* [TASK DETAILS]: Your answer should be the lines below from the one holding "Ga 2.016 1.68 9.953" through the one holding "Pt 0.642 1.841 7.781", copied exactly and with nothing else.

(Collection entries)

Relaxed structures: PtGa

The outermost plane of Ga on both faces of a (110) film of PtGa was replaced by Mg, Al or Ge. The film has 24 atoms in its cell. They relaxed, at the in-plane lattice that an earlier step gave it.

A (110) film of PtGa, about 10 Å thick, relaxed in PBEsol:
24
Lattice="4.9025 0 0 0 6.9332 0 0 0 22.959" pbc="T T F"
Ga 1.846 4.941 6.607
Ga 3.059 2.21 7.087
Pt 4.311 4.413 7.265
Pt 0.64 1.863 7.873
Pt 2.896 6.859 8.081
Ga 0.409 6.373 8.634
Pt 1.971 4.186 9.058
Ga 4.438 3.439 9.583
Ga 2.016 1.68 9.953
Pt 4.41 1.029 10.621
Ga 2.937 5.866 10.621
Pt 0.483 5.23 11.225
Pt 2.934 3.436 11.734
Pt 1.958 0.704 12.338
Ga 0.486 2.801 12.338
Ga 4.467 0.054 13.006
Ga 1.987 5.227 13.376
Pt 4.423 4.48 13.901
Ga 2.86 2.293 14.325
Pt 0.444 1.807 14.878
Pt 3.092 6.804 15.086
Pt 1.86 4.253 15.694
Ga 0.608 6.456 15.872
Ga 4.297 3.725 16.352

A (110) film of PtGa, about 10 Å thick, with Mg for the outermost Ga, relaxed in PBEsol:
24
Lattice="4.9025 0 0 0 6.9332 0 0 0 22.7436" pbc="T T F"
Mg 1.798 4.854 6.391
Ga 3.126 2.169 6.959
Pt 4.247 4.386 7.251
Pt 0.697 1.869 7.712
Pt 2.92 6.836 7.959
Ga 0.439 6.366 8.479
Pt 1.902 4.19 8.963
Ga 4.425 3.39 9.514
Ga 2.032 1.67 9.828
Pt 4.445 1.003 10.502
Ga 2.925 5.866 10.49
Pt 0.461 5.226 11.144
Pt 2.912 3.441 11.6
Pt 1.993 0.73 12.242
Ga 0.473 2.801 12.253
Ga 4.484 0.063 12.916
Ga 1.974 5.276 13.229
Pt 4.353 4.476 13.781
Ga 2.89 2.3 14.265
Pt 0.469 1.831 14.785
Pt 3.148 6.797 15.031
Pt 1.796 4.28 15.493
Ga 0.674 6.497 15.785
Mg 4.249 3.812 16.353

A (110) film of PtGa, about 10 Å thick, with Al for the outermost Ga, relaxed in PBEsol:
24
Lattice="4.9025 0 0 0 6.9332 0 0 0 22.7436" pbc="T T F"
Al 1.847 4.868 6.606
Ga 3.091 2.184 6.956
Pt 4.309 4.402 7.159
Pt 0.67 1.876 7.749
Pt 2.881 6.822 7.92
Ga 0.397 6.381 8.496
Pt 1.963 4.178 8.982
Ga 4.429 3.428 9.482
Ga 2.018 1.664 9.84
Pt 4.407 1.018 10.496
Ga 2.93 5.867 10.523
Pt 0.472 5.238 11.111
Pt 2.923 3.429 11.632
Pt 1.956 0.715 12.248
Ga 0.479 2.8 12.221
Ga 4.469 0.069 12.904
Ga 1.978 5.238 13.261
Pt 4.415 4.488 13.762
Ga 2.849 2.285 14.247
Pt 0.43 1.844 14.824
Pt 3.121 6.79 14.994
Pt 1.857 4.264 15.585
Ga 0.64 6.483 15.788
Al 4.298 3.798 16.137

A (110) film of PtGa, about 10 Å thick, with Ge for the outermost Ga, relaxed in PBEsol:
24
Lattice="4.9025 0 0 0 6.9332 0 0 0 22.7436" pbc="T T F"
Ge 1.91 4.989 6.455
Ga 3.067 2.208 6.982
Pt 4.346 4.406 7.172
Pt 0.642 1.841 7.781
Pt 2.892 6.839 7.938
Ga 0.406 6.366 8.561
Pt 1.944 4.191 8.89
Ga 4.431 3.436 9.478
Ga 2.009 1.694 9.857
Pt 4.389 1.008 10.503
Ga 2.91 5.854 10.5
Pt 0.468 5.218 11.15
Pt 2.92 3.449 11.594
Pt 1.938 0.725 12.24
Ga 0.459 2.813 12.243
Ga 4.46 0.04 12.886
Ga 1.98 5.231 13.265
Pt 4.396 4.475 13.853
Ga 2.857 2.301 14.183
Pt 0.441 1.827 14.806
Pt 3.094 6.826 14.963
Pt 1.895 4.26 15.572
Ga 0.616 6.458 15.762
Ge 4.362 3.677 16.289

* [ANSWER BOX]:
Ga 2.016 1.68 9.953
Pt 4.41 1.029 10.621
Ga 2.937 5.866 10.621
Pt 0.483 5.23 11.225
Pt 2.934 3.436 11.734
Pt 1.958 0.704 12.338
Ga 0.486 2.801 12.338
Ga 4.467 0.054 13.006
Ga 1.987 5.227 13.376
Pt 4.423 4.48 13.901
Ga 2.86 2.293 14.325
Pt 0.444 1.807 14.878
Pt 3.092 6.804 15.086
Pt 1.86 4.253 15.694
Ga 0.608 6.456 15.872
Ga 4.297 3.725 16.352

A (110) film of PtGa, about 10 Å thick, with Mg for the outermost Ga, relaxed in PBEsol:
24
Lattice="4.9025 0 0 0 6.9332 0 0 0 22.7436" pbc="T T F"
Mg 1.798 4.854 6.391
Ga 3.126 2.169 6.959
Pt 4.247 4.386 7.251
Pt 0.697 1.869 7.712
Pt 2.92 6.836 7.959
Ga 0.439 6.366 8.479
Pt 1.902 4.19 8.963
Ga 4.425 3.39 9.514
Ga 2.032 1.67 9.828
Pt 4.445 1.003 10.502
Ga 2.925 5.866 10.49
Pt 0.461 5.226 11.144
Pt 2.912 3.441 11.6
Pt 1.993 0.73 12.242
Ga 0.473 2.801 12.253
Ga 4.484 0.063 12.916
Ga 1.974 5.276 13.229
Pt 4.353 4.476 13.781
Ga 2.89 2.3 14.265
Pt 0.469 1.831 14.785
Pt 3.148 6.797 15.031
Pt 1.796 4.28 15.493
Ga 0.674 6.497 15.785
Mg 4.249 3.812 16.353

A (110) film of PtGa, about 10 Å thick, with Al for the outermost Ga, relaxed in PBEsol:
24
Lattice="4.9025 0 0 0 6.9332 0 0 0 22.7436" pbc="T T F"
Al 1.847 4.868 6.606
Ga 3.091 2.184 6.956
Pt 4.309 4.402 7.159
Pt 0.67 1.876 7.749
Pt 2.881 6.822 7.92
Ga 0.397 6.381 8.496
Pt 1.963 4.178 8.982
Ga 4.429 3.428 9.482
Ga 2.018 1.664 9.84
Pt 4.407 1.018 10.496
Ga 2.93 5.867 10.523
Pt 0.472 5.238 11.111
Pt 2.923 3.429 11.632
Pt 1.956 0.715 12.248
Ga 0.479 2.8 12.221
Ga 4.469 0.069 12.904
Ga 1.978 5.238 13.261
Pt 4.415 4.488 13.762
Ga 2.849 2.285 14.247
Pt 0.43 1.844 14.824
Pt 3.121 6.79 14.994
Pt 1.857 4.264 15.585
Ga 0.64 6.483 15.788
Al 4.298 3.798 16.137

A (110) film of PtGa, about 10 Å thick, with Ge for the outermost Ga, relaxed in PBEsol:
24
Lattice="4.9025 0 0 0 6.9332 0 0 0 22.7436" pbc="T T F"
Ge 1.91 4.989 6.455
Ga 3.067 2.208 6.982
Pt 4.346 4.406 7.172
Pt 0.642 1.841 7.781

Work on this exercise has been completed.